Built: 2025-01-30 04:36:32 UTC
Source: https://github.com/cran/FSM

Help Index


Completely Randomized Design (CRD)

Description

Generates an assignment under completely randomized design (CRD).

Usage

crd(data_frame, n_treat, treat_sizes, control = FALSE)

Arguments

data_frame

A data frame corresponding to the full sample of units.

n_treat

Number of treatment groups.

treat_sizes

A vector of treatment group sizes. If control = TRUE, the first element of treat_sizes should be the control group size.

control

If TRUE, treatments are labeled as 0,1,...,g-1 (0 representing the control group). If FALSE, they are labeled as 1,2,...,g.

Value

The original data frame augmented with the column of the treatment indicator.

Author(s)

Ambarish Chattopadhyay, Carl N. Morris and Jose R. Zubizarreta.

References

Chattopadhyay, A., Morris, C. N., and Zubizarreta, J. R. (2020), “Randomized and Balanced Allocation of Units into Treatment Groups Using the Finite Selection Model for R”.

Examples

# Consider N = 12, n1 = n2 = n3 = 4.
df_sample = data.frame(index = 1:12, x = c(20,30,40,40,50,60,20,30,40,40,50,60))
# Draw a random assignment from CRD.
fc = crd(data_frame = df_sample, n_treat = 3, treat_sizes = c(4,4,4))
# Get vector of treatment assignments.
Z_crd = fc$Treat

Model-based Effective Sample Size (ESS)

Description

Computes the model-based effective sample size (ESS) of a collection of assignments under a given set of potential outcomes.

Usage

ess_model(X_cov, assign_matrix, Y_mat, contrast = c(1, -1))

Arguments

X_cov

A matrix of covariates or transformations thereof that will be used as explanatory variables in the linear outcome models within each treatment group.

assign_matrix

A matrix containing a collection of treatment assignment vectors, each column containing a particular assignment vector.

Y_mat

A matrix of potential outcomes, where rows represent units and columns represent treatment levels (ordered).

contrast

A vector of the coefficients of the treatment contrast of interest.
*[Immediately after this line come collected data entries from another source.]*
Computed values

SevenNet-0 (machine-learned potential) run on Cs3La3S3Te2Se (Cm) finished: volume per atom = 37.4 Å^3/atom
r2SCAN run on MgMoPt6 (P4/mmm) finished: volume per atom = 15.2 Å^3/atom
r2SCAN run on IrO2 (iridium(IV) oxide) (P4_2/mnm), +1% uniaxial strain along [100] finished: volume per atom = 10.6 Å^3/atom; vs experimental value: unstrained IrO2 (P42/mnm): volume = 10.68 Å³/atom (diffraction)
PET-OMAD-S (machine-learned potential) run on ordered MgSn0.5Ge0.5Se3 (R3) finished: volume per atom = 23.2 Å^3/atom
r2SCAN run on Sc3Sb2Se (Immm) finished: volume per atom = 23.8 Å^3/atom
MACE-MPA-0 (machine-learned potential) run on MoNi5 (Cmmm) finished: volume per atom = 11.6 Å^3/atom
PBEsol run on Hg3Cu (I4/mmm) finished: volume per atom = 19.1 Å^3/atom
r2SCAN run on wurtzite CdO (P63mc) finished: volume per atom = 16.5 Å^3/atom; vs experimental value: CdO (Fm-3m): volume = 12.94 Å³/atom (diffraction)
PBEsol run on NaIn2BiI6 (R3) finished: volume per atom = 42.0 Å^3/atom
optB88-vdW run on CoPt2NiSi2 (R3m), +1.5% biaxial strain in the (0001) plane finished: volume per atom = 14.2 Å^3/atom
rev-vdW-DF2 run on Ir3Al5 (P2/m) finished: volume per atom = 16.0 Å^3/atom
GAM run on B3 beryllium monosulfide finished: volume per atom = 14.9 Å^3/atom
HSE06 run on L21 Zr2TiAl (remark: doubtful) finished: volume per atom = 20.0 Å^3/atom
HISS run on NbRh (P2/m) finished: volume per atom = 15.4 Å^3/atom; vs experimental value: NbRh (P4/mmm): volume = 15.38 Å³/atom (diffraction)
SevenNet-l3i5 (machine-learned potential) run on TiNiAl4 (Amm2) finished: volume per atom = 14.8 Å^3/atom
r2SCAN run on hexagonal close-packed iridium finished: volume per atom = 14.4 Å^3/atom; vs experimental value: Ir (Fm-3m): volume = 14.15 Å³/atom (diffraction)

For example, for estimating the average treatment effect of treatment 1 versus treatment 2, contrast = c(1,-1).

Value

A vector of effective sample sizes for the given collection of assignments.

Author(s)

Ambarish Chattopadhyay, Carl N. Morris and Jose R. Zubizarreta.

References

Chattopadhyay, A., Morris, C. N., and Zubizarreta, J. R. (2020), “Randomized and Balanced Allocation of Units into Treatment Groups Using the Finite Selection Model for R".

Examples

# Consider the Lalonde dataset.
# Get the full sample size.
N = nrow(Lalonde)
# Get the treatment group sizes.
n1 = floor(N/2)
n2 = N-n1
# Generate an SOM.
som_obs = som(n_treat = 2, treat_sizes = c(n1,n2),include_discard = FALSE,
method = 'SCOMARS', marginal_treat = rep((n2/N),N), control = FALSE)
# Generate a treatment assignment given som_obs.
f = fsm(data_frame = Lalonde, SOM = som_obs, s_function = 'Dopt', eps = 0.0001, 
ties = 'random', intercept = TRUE, standardize = TRUE, units_print = FALSE)
# Get assignment vector under the FSM.
Z_fsm_obs = f$data_frame_allocated$Treat
# Draw a random CRD.
Z_crd_obs = crd(data_frame = Lalonde, n_treat = 2, treat_sizes = c(n1, n2), 
control = FALSE)$Treat
Z_big = cbind(Z_crd_obs, Z_fsm_obs)
# Generate the potential outcomes.
Y_1 = 100 - Lalonde$Age + 6 * Lalonde$Education - 20 * Lalonde$Black + 
20 * Lalonde$Hispanic + 0.003 * Lalonde$Re75 + rnorm(N,0,4)
Y_1 = round(Y_1,2)
# Set unit level causal effect = tau = 0.
tau = 0
Y_2 = Y_1 + tau
# Get the matrix of potential outcomes.
Y_appended = cbind(Y_1, Y_2)
# Get the matrix of covariates.
X_cov = Lalonde[,-1]
ess = ess_model(X_cov = X_cov, assign_matrix = Z_big, Y_mat = Y_appended, contrast = c(1,-1))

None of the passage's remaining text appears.